Task description ::
Using the David Matsuoka interview segment below, answer these questions, numbering the answers to match.
1. Who is listed as the secondary interviewer?
2. How many years does the narrator think they had to spend in first grade?
3. During which grades was the teacher "really mean"?

Densho Digital Archive
Preserving California's Japantowns Collection
Title: David Matsuoka Interview
Narrator: David Matsuoka
Interviewers: Jill Shiraki (primary); Tom Ikeda (secondary)
Location: Sacramento, California
Date: December 10, 2009
Densho ID: denshovh-mdavid-01-0007

<Begin Segment 7>

JS: So can you tell us a little bit about, or can you tell us about the school you went to?

DM: School?

JS: Uh-huh. Can you describe the school?

DM: Oh, that was a bad one. I think we had to go two years in first grade, low and high first, because of our... I guess we'd speak too much Japanese or something. But as far as school goes, we didn't have that much problem. Only that during the second and third grade, the teacher was really mean. Mean teacher we had. Her name was Ms. Pryor. Pryor, you know? Yeah. I know a lot of kids got beat up by her. You know Chinese kid, (Mrs. Pryor) used that long stick and then whack. You could hear 'em crying in the back room. That's how mean that teacher was.

Given information ::

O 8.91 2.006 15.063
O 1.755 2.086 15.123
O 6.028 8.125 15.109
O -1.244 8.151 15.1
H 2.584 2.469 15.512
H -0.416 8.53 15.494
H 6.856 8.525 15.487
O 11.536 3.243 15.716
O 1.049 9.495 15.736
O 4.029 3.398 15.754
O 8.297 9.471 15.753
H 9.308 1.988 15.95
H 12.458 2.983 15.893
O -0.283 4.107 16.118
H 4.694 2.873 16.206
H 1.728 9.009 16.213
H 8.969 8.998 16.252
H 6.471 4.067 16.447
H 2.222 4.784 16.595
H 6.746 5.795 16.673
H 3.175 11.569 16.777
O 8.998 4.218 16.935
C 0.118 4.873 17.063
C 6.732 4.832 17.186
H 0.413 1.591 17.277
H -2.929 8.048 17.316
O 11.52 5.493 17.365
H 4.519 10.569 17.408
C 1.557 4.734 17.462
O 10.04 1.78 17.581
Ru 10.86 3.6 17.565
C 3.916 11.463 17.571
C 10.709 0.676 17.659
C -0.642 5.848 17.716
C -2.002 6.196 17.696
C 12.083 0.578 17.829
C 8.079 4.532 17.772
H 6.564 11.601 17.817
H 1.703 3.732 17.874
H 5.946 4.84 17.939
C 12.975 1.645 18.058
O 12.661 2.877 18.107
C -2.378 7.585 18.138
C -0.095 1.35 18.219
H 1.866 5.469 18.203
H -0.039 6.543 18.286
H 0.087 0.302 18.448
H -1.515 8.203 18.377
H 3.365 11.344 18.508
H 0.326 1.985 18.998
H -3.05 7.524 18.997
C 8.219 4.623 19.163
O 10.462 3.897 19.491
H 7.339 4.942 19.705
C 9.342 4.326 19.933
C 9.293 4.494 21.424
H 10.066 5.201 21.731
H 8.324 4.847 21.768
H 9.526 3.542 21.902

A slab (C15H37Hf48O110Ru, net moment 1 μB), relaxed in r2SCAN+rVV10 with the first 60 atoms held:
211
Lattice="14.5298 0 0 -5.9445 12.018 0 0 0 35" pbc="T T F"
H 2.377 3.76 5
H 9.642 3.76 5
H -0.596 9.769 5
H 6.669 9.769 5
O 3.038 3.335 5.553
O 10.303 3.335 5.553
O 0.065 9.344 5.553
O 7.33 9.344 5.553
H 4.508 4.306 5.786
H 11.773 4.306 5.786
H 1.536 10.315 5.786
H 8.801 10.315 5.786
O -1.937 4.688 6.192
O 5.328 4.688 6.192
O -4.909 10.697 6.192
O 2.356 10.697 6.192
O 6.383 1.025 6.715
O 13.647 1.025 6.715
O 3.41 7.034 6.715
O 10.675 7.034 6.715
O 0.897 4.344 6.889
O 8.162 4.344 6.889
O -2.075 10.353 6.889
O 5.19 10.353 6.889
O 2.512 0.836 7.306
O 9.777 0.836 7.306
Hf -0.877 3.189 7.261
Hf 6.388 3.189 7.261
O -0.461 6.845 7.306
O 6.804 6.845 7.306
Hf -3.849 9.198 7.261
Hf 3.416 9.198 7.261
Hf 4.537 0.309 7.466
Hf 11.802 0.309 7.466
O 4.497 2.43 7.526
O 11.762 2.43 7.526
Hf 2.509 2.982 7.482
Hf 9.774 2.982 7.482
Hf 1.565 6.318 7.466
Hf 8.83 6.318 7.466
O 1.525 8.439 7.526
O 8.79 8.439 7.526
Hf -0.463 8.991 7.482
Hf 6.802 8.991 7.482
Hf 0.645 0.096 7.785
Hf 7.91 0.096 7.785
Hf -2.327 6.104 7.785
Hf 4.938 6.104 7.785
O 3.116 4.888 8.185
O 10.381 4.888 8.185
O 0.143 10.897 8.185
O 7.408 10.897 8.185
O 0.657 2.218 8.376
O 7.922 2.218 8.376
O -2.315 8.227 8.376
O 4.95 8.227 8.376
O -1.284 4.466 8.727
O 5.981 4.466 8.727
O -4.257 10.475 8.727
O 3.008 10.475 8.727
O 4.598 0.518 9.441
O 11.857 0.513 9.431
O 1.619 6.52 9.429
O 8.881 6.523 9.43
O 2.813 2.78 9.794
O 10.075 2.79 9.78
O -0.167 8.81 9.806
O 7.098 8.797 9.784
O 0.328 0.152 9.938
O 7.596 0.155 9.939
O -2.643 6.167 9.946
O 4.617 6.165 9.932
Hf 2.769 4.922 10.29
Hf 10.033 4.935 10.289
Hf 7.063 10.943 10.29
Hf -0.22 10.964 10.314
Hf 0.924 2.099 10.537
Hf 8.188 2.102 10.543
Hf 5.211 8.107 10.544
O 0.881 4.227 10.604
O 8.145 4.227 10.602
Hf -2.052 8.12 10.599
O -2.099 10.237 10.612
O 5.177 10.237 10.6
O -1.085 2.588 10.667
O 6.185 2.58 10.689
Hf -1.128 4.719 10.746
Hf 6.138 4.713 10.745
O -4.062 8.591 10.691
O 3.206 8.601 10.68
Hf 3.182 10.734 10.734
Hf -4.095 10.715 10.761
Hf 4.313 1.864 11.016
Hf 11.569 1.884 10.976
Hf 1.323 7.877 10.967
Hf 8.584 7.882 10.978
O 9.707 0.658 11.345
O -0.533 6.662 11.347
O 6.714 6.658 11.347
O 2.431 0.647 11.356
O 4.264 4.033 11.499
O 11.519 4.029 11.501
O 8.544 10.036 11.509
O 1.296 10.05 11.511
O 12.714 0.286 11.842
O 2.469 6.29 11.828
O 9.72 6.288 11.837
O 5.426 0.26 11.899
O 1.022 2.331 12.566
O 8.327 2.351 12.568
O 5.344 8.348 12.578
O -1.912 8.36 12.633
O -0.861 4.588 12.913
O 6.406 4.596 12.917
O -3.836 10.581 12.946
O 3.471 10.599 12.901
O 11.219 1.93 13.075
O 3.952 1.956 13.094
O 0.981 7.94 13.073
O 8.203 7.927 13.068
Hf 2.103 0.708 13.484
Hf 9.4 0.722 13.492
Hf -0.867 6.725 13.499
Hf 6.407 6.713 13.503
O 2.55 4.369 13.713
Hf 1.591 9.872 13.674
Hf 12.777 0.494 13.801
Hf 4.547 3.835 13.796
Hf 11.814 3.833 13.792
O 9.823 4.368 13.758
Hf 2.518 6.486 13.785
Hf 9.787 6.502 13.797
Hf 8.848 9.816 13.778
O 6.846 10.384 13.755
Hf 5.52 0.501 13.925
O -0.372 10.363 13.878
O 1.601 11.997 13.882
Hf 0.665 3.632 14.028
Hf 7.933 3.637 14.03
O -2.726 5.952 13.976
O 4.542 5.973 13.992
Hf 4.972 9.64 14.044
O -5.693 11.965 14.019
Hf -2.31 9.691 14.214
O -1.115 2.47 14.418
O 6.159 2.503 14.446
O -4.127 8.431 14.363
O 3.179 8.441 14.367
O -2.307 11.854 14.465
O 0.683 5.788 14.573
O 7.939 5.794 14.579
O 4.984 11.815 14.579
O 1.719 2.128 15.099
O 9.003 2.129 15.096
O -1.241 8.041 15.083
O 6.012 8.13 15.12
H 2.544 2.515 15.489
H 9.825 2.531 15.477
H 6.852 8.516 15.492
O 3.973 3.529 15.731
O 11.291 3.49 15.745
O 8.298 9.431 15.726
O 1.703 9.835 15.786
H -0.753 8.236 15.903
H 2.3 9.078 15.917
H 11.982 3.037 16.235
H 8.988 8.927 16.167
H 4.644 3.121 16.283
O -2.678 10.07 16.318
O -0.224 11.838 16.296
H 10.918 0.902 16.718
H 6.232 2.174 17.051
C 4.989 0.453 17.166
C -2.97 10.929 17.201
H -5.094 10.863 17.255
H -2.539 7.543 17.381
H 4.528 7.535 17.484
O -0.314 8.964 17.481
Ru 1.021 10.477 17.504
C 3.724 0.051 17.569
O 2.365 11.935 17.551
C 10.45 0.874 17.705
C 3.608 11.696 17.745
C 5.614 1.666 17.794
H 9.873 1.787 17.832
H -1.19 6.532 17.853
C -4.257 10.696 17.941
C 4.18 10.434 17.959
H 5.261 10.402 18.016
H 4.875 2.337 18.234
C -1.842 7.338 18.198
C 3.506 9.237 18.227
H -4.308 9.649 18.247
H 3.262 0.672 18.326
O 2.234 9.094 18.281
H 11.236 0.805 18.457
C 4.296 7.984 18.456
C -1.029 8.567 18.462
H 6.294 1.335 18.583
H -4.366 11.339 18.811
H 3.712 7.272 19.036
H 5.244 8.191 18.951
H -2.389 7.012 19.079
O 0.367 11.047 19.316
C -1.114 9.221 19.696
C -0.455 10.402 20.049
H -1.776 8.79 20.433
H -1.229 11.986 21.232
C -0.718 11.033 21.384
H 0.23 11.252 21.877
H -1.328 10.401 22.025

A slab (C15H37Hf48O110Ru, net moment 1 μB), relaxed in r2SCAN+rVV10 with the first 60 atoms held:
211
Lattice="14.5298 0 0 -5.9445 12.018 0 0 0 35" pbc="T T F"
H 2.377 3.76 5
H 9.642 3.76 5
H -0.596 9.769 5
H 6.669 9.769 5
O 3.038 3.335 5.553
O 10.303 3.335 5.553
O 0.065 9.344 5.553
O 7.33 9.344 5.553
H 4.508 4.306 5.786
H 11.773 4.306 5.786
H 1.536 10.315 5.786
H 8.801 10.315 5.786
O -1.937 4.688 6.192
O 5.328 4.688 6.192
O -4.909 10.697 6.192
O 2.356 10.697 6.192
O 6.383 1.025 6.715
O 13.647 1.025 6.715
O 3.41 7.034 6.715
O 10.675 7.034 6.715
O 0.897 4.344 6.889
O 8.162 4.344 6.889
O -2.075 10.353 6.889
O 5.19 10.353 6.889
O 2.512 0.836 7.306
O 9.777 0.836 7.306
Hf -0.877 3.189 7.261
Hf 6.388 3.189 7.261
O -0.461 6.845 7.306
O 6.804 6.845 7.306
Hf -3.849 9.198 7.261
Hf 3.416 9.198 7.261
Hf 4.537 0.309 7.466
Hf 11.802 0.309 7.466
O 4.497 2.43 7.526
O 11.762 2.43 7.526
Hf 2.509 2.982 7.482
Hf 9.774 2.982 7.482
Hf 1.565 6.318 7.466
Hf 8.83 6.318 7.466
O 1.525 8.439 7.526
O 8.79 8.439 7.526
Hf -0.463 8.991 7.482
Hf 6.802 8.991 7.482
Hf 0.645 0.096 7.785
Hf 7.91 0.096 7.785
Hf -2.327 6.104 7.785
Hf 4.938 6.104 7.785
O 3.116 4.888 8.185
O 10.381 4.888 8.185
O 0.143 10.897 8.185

...

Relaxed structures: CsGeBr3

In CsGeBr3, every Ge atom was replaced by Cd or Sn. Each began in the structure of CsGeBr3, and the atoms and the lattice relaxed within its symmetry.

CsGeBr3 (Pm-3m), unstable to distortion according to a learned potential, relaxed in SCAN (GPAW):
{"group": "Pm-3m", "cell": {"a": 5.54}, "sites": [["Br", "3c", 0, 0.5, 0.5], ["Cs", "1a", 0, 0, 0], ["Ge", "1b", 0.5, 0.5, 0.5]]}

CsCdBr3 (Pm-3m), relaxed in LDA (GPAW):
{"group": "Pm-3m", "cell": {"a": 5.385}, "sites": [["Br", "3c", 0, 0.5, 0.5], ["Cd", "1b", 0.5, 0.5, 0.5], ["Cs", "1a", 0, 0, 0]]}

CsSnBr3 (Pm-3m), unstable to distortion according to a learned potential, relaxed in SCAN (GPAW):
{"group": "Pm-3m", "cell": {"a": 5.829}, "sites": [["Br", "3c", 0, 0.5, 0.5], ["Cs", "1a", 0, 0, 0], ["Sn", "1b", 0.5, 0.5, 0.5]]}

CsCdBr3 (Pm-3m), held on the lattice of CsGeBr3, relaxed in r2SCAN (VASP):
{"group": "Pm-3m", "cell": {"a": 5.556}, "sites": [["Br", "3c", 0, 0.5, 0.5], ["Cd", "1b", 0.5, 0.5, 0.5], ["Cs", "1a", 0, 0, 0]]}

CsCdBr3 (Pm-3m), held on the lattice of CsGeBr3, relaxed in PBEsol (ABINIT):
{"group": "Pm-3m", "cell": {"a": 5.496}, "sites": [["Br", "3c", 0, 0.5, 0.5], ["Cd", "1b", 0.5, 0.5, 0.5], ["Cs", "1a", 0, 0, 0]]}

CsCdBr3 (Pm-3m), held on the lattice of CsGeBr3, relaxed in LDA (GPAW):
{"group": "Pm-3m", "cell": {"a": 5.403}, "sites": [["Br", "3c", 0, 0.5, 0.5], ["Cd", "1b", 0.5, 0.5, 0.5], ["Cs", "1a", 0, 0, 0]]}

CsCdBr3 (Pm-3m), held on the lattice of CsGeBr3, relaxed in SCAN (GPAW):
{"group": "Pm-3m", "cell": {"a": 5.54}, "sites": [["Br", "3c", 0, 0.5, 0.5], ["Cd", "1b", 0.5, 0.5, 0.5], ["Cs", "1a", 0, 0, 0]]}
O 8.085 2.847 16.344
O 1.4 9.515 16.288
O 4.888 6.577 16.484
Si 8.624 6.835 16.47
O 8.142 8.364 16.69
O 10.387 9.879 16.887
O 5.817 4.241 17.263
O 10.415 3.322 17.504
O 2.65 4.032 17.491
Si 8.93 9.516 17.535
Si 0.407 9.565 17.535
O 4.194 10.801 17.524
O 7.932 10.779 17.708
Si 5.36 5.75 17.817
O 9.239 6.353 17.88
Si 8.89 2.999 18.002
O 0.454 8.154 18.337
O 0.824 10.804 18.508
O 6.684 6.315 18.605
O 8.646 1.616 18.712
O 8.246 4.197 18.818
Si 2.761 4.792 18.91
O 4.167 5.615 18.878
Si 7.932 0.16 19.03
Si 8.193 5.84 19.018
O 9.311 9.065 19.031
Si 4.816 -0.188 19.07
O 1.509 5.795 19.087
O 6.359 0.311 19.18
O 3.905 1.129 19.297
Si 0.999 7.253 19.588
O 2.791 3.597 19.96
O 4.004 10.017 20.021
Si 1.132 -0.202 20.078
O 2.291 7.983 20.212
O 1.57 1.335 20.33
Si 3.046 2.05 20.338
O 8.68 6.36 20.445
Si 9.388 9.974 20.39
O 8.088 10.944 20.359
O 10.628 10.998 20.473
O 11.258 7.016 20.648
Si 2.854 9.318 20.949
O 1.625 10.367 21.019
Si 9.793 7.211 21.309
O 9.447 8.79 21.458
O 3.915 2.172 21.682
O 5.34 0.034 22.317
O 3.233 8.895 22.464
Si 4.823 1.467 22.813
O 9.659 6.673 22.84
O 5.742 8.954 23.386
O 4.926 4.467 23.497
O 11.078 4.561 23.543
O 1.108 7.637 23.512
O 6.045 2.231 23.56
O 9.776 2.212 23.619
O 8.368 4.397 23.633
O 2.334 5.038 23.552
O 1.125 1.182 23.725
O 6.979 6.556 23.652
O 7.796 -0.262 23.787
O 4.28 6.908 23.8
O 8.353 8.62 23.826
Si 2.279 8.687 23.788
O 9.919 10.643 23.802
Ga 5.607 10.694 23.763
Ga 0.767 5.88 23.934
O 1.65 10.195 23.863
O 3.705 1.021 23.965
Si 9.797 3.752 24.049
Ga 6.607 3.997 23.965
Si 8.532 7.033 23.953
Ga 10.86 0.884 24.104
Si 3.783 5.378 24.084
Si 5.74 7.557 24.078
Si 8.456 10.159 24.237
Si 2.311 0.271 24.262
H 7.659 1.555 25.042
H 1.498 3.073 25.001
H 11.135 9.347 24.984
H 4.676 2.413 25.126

Result of this task ::
1. Tom Ikeda
2. Two years (low and high first)
3. The second and third grades